Charron attempted to call Brandon's parents after Brandon admitted to his participation in the master key incident. Again, prior to October 29, he had no reason to call Brandon's parents as the investigation was still ongoing. Superintendent Charron testified he determined it was appropriate to contact a student's parent concerning alleged criminal conduct only after an allegation was determined to be founded or the student admitted guilt. This is exactly what Superintendent Charron did. The defendants were engaged in an investigation of several incidents that required the balancing of various competing interests and required the use of their judgment and discretion as to how best to handle the situation based upon the various considerations present. They were not performing ministerial acts required to be carried out with any specificity by statute or ordinance or in obedience to any particular authority. Compare Snyder v. Curran Township, 167 Ill. 2d 466, 474, 657 N.E.2d 988, 993 (1995) (installation of street sign) with Hascall v. Williams, 2013 IL App (4th) 121131, ¶ 28 (guidelines did not mandate particular response to specific set of circumstances). Additionally, there were no facts pled that Brandon was troubled in any way prior to the events of October 29, 2008. Moreover, no facts were pled that even remotely suggested that Brandon had ever contemplated suicide, or if he did, that it was known to the defendants. The likelihood of an injury occurring from the failure to notify Brandon's parents under these circumstances was nonexistent. It simply is unforseeable that suicide will occur from a failure to immediately notify parents every time a school employee investigates and questions a student about a possible disciplinary rule violation. See La Bombarbe v. Phillips Swager Associates, Inc., 130 Ill. App. 3d 896, 474 N.E.2d 942 (1985) (elements of duty include

forseeability, the likelihood of injury, the magnitude of the burden guarding against it, and the consequences of placing that burden upon the defendant). Again, Superintendent Charron immediately contacted Brandon's parents upon determining that a violation of school disciplinary rules had occurred and that Brandon had been involved. We acknowledge that the plaintiffs object to the manner in which the investigation was conducted, and this court certainly does not condone the acts of intimidation allegedly used by Superintendent Charron when questioning Brandon during the third day of interviews. Nevertheless, the Act makes clear that discretion, even though abused, remains subject to immunity. Albers, 346 Ill. App. 3d at 808-09, 806 N.E.2d at 675; see also In re Chicago Flood Litigation, 176 Ill. 2d 179, 196, 680 N.E.2d 265, 273 (1997). Accordingly, we see no reason to overturn the judgment of the court granting summary judgment in favor of the defendants under these circumstances.

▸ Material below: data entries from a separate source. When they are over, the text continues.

Relaxed structures: HfZrTaS6

Sheets with different numbers of layers were taken from layered HfZrTaS6, stacked as in the bulk. Each sheet stands free in vacuum, and its atoms and in-plane lattice relaxed.

A sheet of HfZrTaS6 (Cm), 1 layer, relaxed in PBE+D3(BJ) (GPAW):
9
Lattice="9.3381 -0.0017 0 -0.662 3.4549 0 0 0 16.0194" pbc="T T F"
S 3.936 0.754 6.54
S 0.753 1.935 6.502
S 6.659 3.067 6.502
Zr 0.019 0.004 8.013
Hf 5.993 1.148 8.006
Ta 2.66 2.301 8.017
S 2.077 0.398 9.502
S 7.995 1.532 9.521
S 4.613 2.675 9.502

A sheet of HfZrTaS6 (Cm), 2 layers, relaxed in PBE+D3(BJ) (GPAW):
18
Lattice="9.3216 -0.0012 0 -0.6606 3.4478 0 0 0 21.7694" pbc="T T F"
S 3.925 0.752 6.528
S 0.757 1.932 6.488
S 6.649 3.061 6.484
Zr 0.021 0.004 7.998
Hf 5.978 1.145 7.986
Ta 2.657 2.296 8.017
S 2.066 0.396 9.497
S 7.977 1.528 9.501
S 4.607 2.67 9.489
S 3.969 0.76 12.274
S 0.597 1.902 12.293
S 6.73 3.077 12.264
Zr 6.002 1.15 13.78
Hf 2.639 2.293 13.777
Ta 8.636 3.442 13.764
S 1.918 0.367 15.268
S 8.057 1.544 15.26
S 4.64 2.676 15.29

Relaxed structures: P21/m ZrS3(001) on R-3m RbHoS2(10-14)

6 cells of ZrS3(001) on 3 of RbHoS2(10-14), with [1-20] along [20-2-1]; the film is strained by +0.0% and −4.2% in the plane and +1.5% along its normal. The learned potential PET-MAD placed the film on the substrate, for up to three pairs of terminations. DFT then relaxed up to 6 Å on each side of the interface, with the rest of the substrate held and the rest of the film rigid, and the same atoms of each slab alone.

The interface (21 Ho, 21 Rb, 150 S and 36 Zr atoms), relaxed in r2SCAN+rVV10:
228
Lattice="0 8.9111 0 -12.0674 0 0 0 0 60.48" pbc="T T F"
S -10.054 0.568 7.432
S -6.032 0.568 7.432
S -2.009 0.568 7.432
Rb -12.062 6.814 7.385
Rb -8.039 6.814 7.385
Rb -4.017 6.814 7.385
Ho -8.045 2.296 7.871
Ho -4.023 2.296 7.871
Ho 0 2.296 7.871
S -10.055 4.207 7.859
S -6.033 4.207 7.859
S -2.01 4.207 7.859
S -8.044 2.391 10.514
S -4.022 2.391 10.514
S 0 2.391 10.514
Ho -10.057 4.304 10.62
Ho -6.034 4.304 10.62
Ho -2.012 4.304 10.62
Rb -10.054 8.681 10.613
Rb -6.032 8.681 10.613
Rb -2.009 8.681 10.613
S -8.045 6.141 10.833
S -4.023 6.141 10.833
S 0 6.141 10.833
S -10.056 4.248 13.405
S -6.034 4.248 13.405
S -2.011 4.248 13.405
Rb -8.045 1.648 13.632
Rb -4.022 1.648 13.632
Rb 0 1.648 13.632
Ho -8.045 6.104 13.632
Ho -4.022 6.104 13.632
Ho 0 6.104 13.632
S -10.056 7.959 13.86
S -6.034 7.959 13.86
S -2.011 7.959 13.86
S -8.045 6.064 16.378
S -4.022 6.064 16.378
S 0 6.064 16.378
Rb -10.056 3.464 16.605
Rb -6.034 3.464 16.605
Rb -2.011 3.464 16.605
Ho -10.056 7.919 16.605
Ho -6.034 7.919 16.605
Ho -2.011 7.919 16.605
S -8.045 0.863 16.833
S -4.022 0.863 16.833
S 0 0.863 16.833
S -10.056 7.88 19.35
S -6.034 7.88 19.35
S -2.011 7.88 19.35
Ho -8.045 0.824 19.578
Ho -4.022 0.824 19.578
Ho 0 0.824 19.578
Rb -8.045 5.28 19.578
Rb -4.022 5.28 19.578
Rb 0 5.28 19.578
S -10.056 2.679 19.806
S -6.034 2.679 19.806
S -2.011 2.679 19.806
S -8.041 0.782 22.344
S -4.023 0.784 22.345
S -12.066 0.782 22.355
Ho -10.053 2.603 22.567
Ho -6.034 2.614 22.564
Ho -2.01 2.605 22.564
Rb -10.06 7.133 22.559
Rb -6.026 7.125 22.552
Rb -2.008 7.134 22.575
S -12.066 4.496 22.695
S -8.046 4.5 22.705
S -4.017 4.493 22.712
S -10.049 2.686 25.312
S -6.045 2.684 25.308
S -1.997 2.685 25.31
Ho -12.066 4.563 25.306
Ho -8.043 4.573 25.333
Ho -4.021 4.552 25.345
Rb -8.062 0.043 25.689
Rb -4.003 0.115 25.695
S -10.066 6.295 25.705
S -6.019 6.3 25.698
S -2.014 6.294 25.735
Rb -12.065 0.087 25.86
S -3.797 4.069 28.728
S -0.162 2.125 28.829
S -8.207 5.054 28.768
S -11.859 6.971 28.849
S -1.889 0.976 28.914
S -7.832 1.059 28.865
S -4.191 8.023 28.862
S -10.132 8.115 28.923
S -6.085 2.168 28.976
S -9.951 3.956 28.971
S -2.06 5.16 29.012
S -5.939 6.924 29.013
Zr -12.041 0.09 30.474
Zr -6.005 0.088 30.507
Zr -8.018 3.072 30.484
Zr -2 3.062 30.463
Zr -10.024 6.041 30.467
Zr -4.005 6.028 30.493
S -10.032 1.579 31.42
S -3.996 1.58 31.424
S -12.044 4.548 31.422
S -6.01 4.546 31.421
S -8.023 7.52 31.428
S -1.989 7.522 31.423
S -7.024 1.582 32.383
S -0.979 1.585 32.36
S -2.994 4.533 32.372
S -9.025 4.559 32.368
S -11.04 7.516 32.366
S -4.995 7.519 32.392
Zr -9.027 0.093 33.315
Zr -2.993 0.093 33.315
Zr -11.038 3.063 33.315
Zr -5.004 3.063 33.315
Zr -7.015 6.034 33.315
Zr -0.982 6.034 33.315
S -10.882 1.004 34.905
S -4.848 1.004 34.905
S -9.176 2.163 34.893
S -3.142 2.163 34.893
S -6.859 3.974 34.905
S -0.826 3.974 34.905
S -11.187 5.134 34.893
S -5.154 5.134 34.893
S -8.871 6.944 34.905
S -2.837 6.944 34.905
S -7.165 8.104 34.893
S -1.131 8.104 34.893
S -8.783 0.314 37.989
S -2.75 0.314 37.989
S -7.083 1.48 37.969
S -1.049 1.48 37.969
S -10.795 3.285 37.989
S -4.761 3.285 37.989
S -9.094 4.45 37.969
S -3.06 4.45 37.969
S -6.772 6.255 37.989
S -0.738 6.255 37.989
S -11.105 7.42 37.969
S -5.072 7.42 37.969
Zr -8.931 2.387 39.563
Zr -2.897 2.387 39.563
Zr -10.942 5.357 39.563
Zr -4.908 5.357 39.563
Zr -6.919 8.328 39.563
Zr -0.886 8.328 39.563
S -10.943 0.903 40.5
S -4.909 0.903 40.5
S -6.92 3.874 40.5
S -0.887 3.874 40.5
S -8.932 6.844 40.5
S -2.898 6.844 40.5
S -7.925 0.904 41.453
S -1.891 0.904 41.453
S -9.936 3.874 41.453
S -3.902 3.874 41.453
S -11.947 6.844 41.453
S -5.913 6.844 41.453
Zr -11.949 2.39 42.39
Zr -5.916 2.39 42.39
Zr -7.927 5.36 42.39
Zr -1.893 5.36 42.39
Zr -9.938 8.331 42.39
Zr -3.905 8.331 42.39
S -11.794 0.331 43.981
S -5.76 0.331 43.981
S -10.088 1.49 43.969
S -4.054 1.49 43.969
S -7.771 3.301 43.981
S -1.737 3.301 43.981
S -6.065 4.46 43.969
S -0.032 4.46 43.969
S -9.782 6.271 43.981
S -3.749 6.271 43.981
S -8.076 7.431 43.969
S -2.043 7.431 43.969
S -7.994 0.807 47.044
S -1.961 0.807 47.044
S -10.006 3.777 47.044
S -3.972 3.777 47.044
S -12.017 6.747 47.044
S -5.983 6.747 47.044
S -11.706 2.612 47.065
S -5.673 2.612 47.065
S -7.684 5.582 47.065
S -1.65 5.582 47.065
S -9.695 8.552 47.065
S -3.661 8.552 47.065
Zr -9.842 1.714 48.639
Zr -3.808 1.714 48.639
Zr -11.854 4.684 48.639
Zr -5.82 4.684 48.639
Zr -7.831 7.655 48.639
Zr -1.797 7.655 48.639
S -11.852 0.226 49.584
S -5.819 0.226 49.584
S -7.83 3.196 49.584
S -1.796 3.196 49.584
S -9.841 6.167 49.584
S -3.807 6.167 49.584
S -8.835 0.229 50.519
S -2.802 0.229 50.519
S -10.847 3.2 50.519
S -4.813 3.2 50.519
S -6.824 6.17 50.519
S -0.79 6.17 50.519
Zr -6.826 1.714 51.47
Zr -0.792 1.714 51.47
Zr -8.837 4.684 51.47
Zr -2.803 4.684 51.47
Zr -10.848 7.654 51.47
Zr -4.815 7.654 51.47
S -10.998 0.808 53.054
S -4.965 0.808 53.054
S -8.684 2.62 53.061
S -2.65 2.62 53.061
S -6.976 3.778 53.054
S -0.942 3.778 53.054
S -10.695 5.59 53.061
S -4.661 5.59 53.061
S -8.987 6.749 53.054
S -2.954 6.749 53.054
S -6.673 8.56 53.061
S -0.639 8.56 53.061

The strained slab of P21/m ZrS3(001) alone (108 S and 36 Zr atoms), relaxed in r2SCAN+rVV10:
144
Lattice="0 8.9111 0 -12.0674 0 0 0 0 38.4" pbc="T T F"
S -7.878 1.012 7.121
S -1.844 1.012 7.121
S -6.151 2.155 7.123
S -0.117 2.155 7.123
S -9.889 3.982 7.121
S -3.855 3.982 7.121
S -8.162 5.125 7.123
S -2.128 5.125 7.123
S -11.9 6.952 7.121
S -5.867 6.952 7.121
S -10.173 8.096 7.123
S -4.14 8.095 7.123
Zr -12.043 0.097 8.704
Zr -6.01 0.097 8.705
Zr -8.021 3.068 8.705
Zr -1.987 3.068 8.705
Zr -10.032 6.038 8.705
Zr -3.998 6.038 8.705
S -10.032 1.582 9.647
S -3.998 1.582 9.647
S -12.043 4.553 9.647
S -6.01 4.553 9.647
S -8.021 7.523 9.647
S -1.987 7.523 9.647
S -7.015 1.582 10.596
S -0.981 1.582 10.596
S -9.026 4.552 10.596
S -2.993 4.552 10.596
S -11.037 7.523 10.596
S -5.004 7.523 10.596
Zr -9.026 0.097 11.537
Zr -2.993 0.097 11.537
Zr -11.038 3.067 11.537
Zr -5.004 3.067 11.537
Zr -7.015 6.037 11.537
Zr -0.982 6.037 11.537
S -10.882 1.008 13.127
S -4.848 1.008 13.127
S -9.176 2.167 13.116
S -3.142 2.167 13.116
S -6.859 3.978 13.127
S -0.826 3.978 13.127
S -11.187 5.138 13.116
S -5.153 5.138 13.116
S -8.871 6.948 13.127
S -2.837 6.948 13.127
S -7.165 8.108 13.116
S -1.131 8.108 13.116
S -8.783 0.318 16.212
S -2.75 0.318 16.212
S -7.083 1.484 16.191
S -1.049 1.484 16.191
S -10.794 3.289 16.212
S -4.761 3.289 16.212
S -9.094 4.454 16.191
S -3.06 4.454 16.191
S -6.772 6.259 16.212
S -0.738 6.259 16.212
S -11.105 7.424 16.191
S -5.071 7.424 16.191
Zr -8.93 2.391 17.786
Zr -2.897 2.391 17.786
Zr -10.942 5.361 17.786
Zr -4.908 5.361 17.786
Zr -6.919 8.332 17.786
Zr -0.885 8.332 17.786
S -10.943 0.907 18.722
S -4.909 0.907 18.722
S -6.92 3.878 18.722
S -0.886 3.878 18.722
S -8.931 6.848 18.722
S -2.898 6.848 18.722
S -7.924 0.907 19.675
S -1.891 0.907 19.675
S -9.936 3.878 19.675
S -3.902 3.878 19.675
S -11.947 6.848 19.675
S -5.913 6.848 19.675
Zr -11.949 2.394 20.613
Zr -5.916 2.394 20.613
Zr -7.927 5.364 20.613
Zr -1.893 5.364 20.613
Zr -9.938 8.335 20.613
Zr -3.904 8.335 20.613
S -11.793 0.335 22.203
S -5.76 0.335 22.203
S -10.088 1.494 22.191
S -4.054 1.494 22.191
S -7.771 3.305 22.203
S -1.737 3.305 22.203
S -6.065 4.464 22.191
S -0.031 4.464 22.191
S -9.782 6.275 22.203
S -3.749 6.275 22.203
S -8.076 7.435 22.191
S -2.043 7.435 22.191
S -7.994 0.81 25.267
S -1.961 0.81 25.267
S -11.706 2.615 25.288
S -5.673 2.615 25.288
S -10.006 3.781 25.267
S -3.972 3.781 25.267
S -7.684 5.586 25.288
S -1.65 5.586 25.288
S -12.017 6.751 25.267
S -5.983 6.751 25.267
S -9.695 8.556 25.288
S -3.661 8.556 25.288
Zr -9.842 1.718 26.862
Zr -3.808 1.718 26.862
Zr -11.853 4.688 26.862
Zr -5.82 4.688 26.862
Zr -7.831 7.659 26.862
Zr -1.797 7.659 26.862
S -11.852 0.23 27.806
S -5.818 0.23 27.806
S -7.83 3.2 27.806
S -1.796 3.2 27.806
S -9.841 6.171 27.806
S -3.807 6.171 27.806
S -8.835 0.233 28.741
S -2.802 0.233 28.741
S -10.847 3.203 28.741
S -4.813 3.203 28.741
S -6.824 6.174 28.741
S -0.79 6.174 28.741
Zr -6.826 1.717 29.692
Zr -0.792 1.717 29.692
Zr -8.837 4.688 29.692
Zr -2.803 4.688 29.692
Zr -10.848 7.658 29.692
Zr -4.815 7.658 29.692
S -10.998 0.812 31.276
S -4.965 0.812 31.276
S -8.684 2.624 31.283
S -2.65 2.624 31.283
S -6.976 3.782 31.276
S -0.942 3.782 31.276
S -10.695 5.594 31.283
S -4.661 5.594 31.283
S -8.987 6.753 31.276
S -2.953 6.753 31.276
S -6.673 8.564 31.283
S -0.639 8.564 31.283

¶ 13 The plaintiffs also contend on appeal that the court erred in denying their motion for leave to amend the complaint. The plaintiffs argue that Illinois law supports a liberal policy of allowing amendments to pleadings so as to enable parties to fully present their alleged causes of action especially while still in the pleadings stages. See Simon v. Wilson, 291 Ill. App. 3d 495, 508, 684 N.E.2d 791, 800 (1997). The plaintiffs point out that their motion was filed before the hearing was held on the defendants' motion for summary judgment while the case was still in the pleading stage and that there was no prejudice to the defendants. The court denied the plaintiffs' motion, however, because it was not filed until a year after the court had entered an earlier order pertaining to the issue of the defendants' failure to supervise, and because section 24-24 of the School

Code (105 ILCS 5/24-24 (West 2008)) does not impose a duty on the defendants under these circumstances to provide supervision. We agree.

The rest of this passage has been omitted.